There’s a scene in the movie “Men in Black 3” where the young alien-fighting Agent K (Josh Brolin) stops by a diner for a piece of pie in the midst of an action-packed and perilous intergalactic melee. His partner played by Will Smith is offended that he would stop the pressing mission just to enjoy a homemade confection. But of course, while Agent K is eating the pie and talking about other things besides aliens, the two happen to connect the dots they need to resolve their problem. As Agent K says:

My grandaddy always said: “If you got a problem you can’t solve, it helps to get out of your head.” Pie. It’s good.

For some of you, that might mean taking a walk or exercising, but I sometimes wonder if there really is a deep truth behind the word “brain food.” Stopping to grab a small snack helps me relax, reenergize and come up with new ideas.

You never know what you might bump in to by taking a small break. Recently, I was having trouble coming up with an idea for a novel, but instead of looking at my screen all day or distracting myself with other work, I decided to leave my desk and spend some quality time with some relatives. A conversation that transpired gave me a very actionable idea. You never know where inspiration will hit you, but it can be hard to find it in front of a computer screen. Take a walk. Eat some pie. Whatever it takes.

5. Use a voice recorder

Many great writers in history, including Mark Twain, used scribes or transcriptionists to write whatever they said. You might not be rich enough to have a personal secretary follow you around and record your dictation, but what you can do is buy a cheap voice recorder from Walmart.

Our minds think differently when we’re speaking than when we’re writing, so this can be a good exercise. It doesn’t mean you have to commit to dictating your entire novel, but if you are stuck with writer’s block, dictating a scene or a chapter might help you get unstuck.

You might be surprised by how much it helps your novel to read it aloud. It can help give a voice to your writing that is sometimes missing when you’re typing in silence. You’ll be more aware of what words and phrases have a good sound and which sound awkward. In fact, I’ve heard experts suggest that every writer should read their work aloud at some point, especially after completing a first draft, because it allows you to catch things you would not normally notice.

As far as the technical side to this goes, I suggest buying a real voice recorder and not relying on a smartphone or computer. This might seem old-fashioned in a society where smartphones have made many other devices obsolete, but a dedicated voice recorder is still more reliable than a smartphone app. With a voice recorder, you hit record, and a red light comes on. You hit it again, and it goes off. Easy. Simple. Reliable. You never know what a touchy-feely smartphone is going to pull on you. I learned this in my journalism days, so be warned!

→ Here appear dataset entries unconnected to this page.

Simulation summary

crystal  space group  system  functional  remark  result
ringwoodite (magnesium orthosilicate)  -  Pt dopant on a Mg site, substitution level 1/16  r²SCAN  -  total magnetic moment per cell 2 μ_B; highest spin moment of any atom 1.283 μ_B
YNi₄ZnSn₂(112̄0) surface  R3̄m, no. 166  t_film = 6.3 Å  HISS  doubtful  density of states within about 0.2 eV of the Fermi energy 0.399 states/eV per atom
Ag₂Ga₂Se₃Po  C2, no. 5  neutral Po vacancy, vs. pure elements, 32 atoms/cell  PET-MAD-S 1.6 (machine-learned potential)  -  defect formation energy 1.48 eV
La₂Pd₃InSi₄  P4̄m2, no. 115  Ag dopant on a Pd site (5-fold site), substitution level 1/12  r²SCAN  -  density of states within about 0.4 eV of the Fermi energy 0.316 states/eV per atom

One more thing about using a voice recorder: You can transcribe the dictation yourself using any number of computer apps made for this purpose. Some of the apps will even transcribe automatically, leaving you the task of simply fixing the computer’s mistakes. If you’re just too lazy or don’t have time for all that, there are a number of affordable paid services online that will do this for you.

6. Let there be gaps

It never fails that one day, you’ll open up your manuscript only to feel stuck in the middle of a confusing story, and you’re worried that whatever you write might contradict what you’ve already written. Maybe you’ve lost track of some minor subplot. Maybe you do remember everything that’s going on in your story but want to change directions, meaning much of what you’ve already written is now wrong or obsolete.

Faced with these daunting scenarios, many aspiring novelists will stare at their computer screen for ten minutes, sip some coffee, and then find something else to do besides write. The reason for this is that it is extremely difficult psychologically to start working on a project of which we can’t see the end. It’s going to take so long and be so hard, why even start right now? That’s the vicious cycle of procrastination.

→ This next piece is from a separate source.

Calculated properties

tetragonal CsAuBr3 perovskite (I4/mmm) / r²SCAN-L / cell parameter a: 7.808 Å / unit-cell edge length c: 11.476 Å [expt.: a = 7.787 Å (tetragonal distorted perovskite, single crystal, 298 K, single-crystal X-ray diffraction)]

r²SCAN gives Ta4VRu3 (Pmmm, No. 47) a unscreened plasma energy of free electrons of 3.84 eV, a least unscreened plasma energy over polarisations of 2.83 eV, a lowest plasmon of 16.34 eV, a sunlight absorbed by an opaque piece of 40 %, a daylight through a 10 nm film of 15 % and a width of hyperbolic range of 0.00 eV.

r²SCAN+rVV10 gives K3Bi5Cu2S10 (Pnnm, No. 58) a bulk modulus of 39 GPa.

Instead of quitting, just remember that a novel is written one word at a time. Right now, you probably should not attempt a reread of what you’ve written already. You shouldn’t try to change a bunch of stuff to accommodate the new direction you are trying to go. Just keep writing as if everything you’ve already written is fine and dandy. You can always go back and change it later. It’s OK to have storyline contradictions or gaps in the drafting phase. Learn to live with them and your life will be much better than if you’re always trying to get everything right the first time.

7. Ask someone for help

You know what they say: If you don’t know the answer, just ask. This might seem strange at first, because you think of yourself as the sole arbiter of what’s allowed to happen in your book. Historically, art doesn’t work that way; it’s not the product of an isolated, solitary genius.

Think about the many great writers who relied on other people for their timeless stories. Homer, who wrote the classic epics The Iliad and The Odyssey, got most of his information from a strong oral tradition of storytelling that the ancient Greeks enjoyed. The brothers Grimm, of course, were not the originators of the book they are most known for, but rather they copied from written sources and transcribed oral folk tales.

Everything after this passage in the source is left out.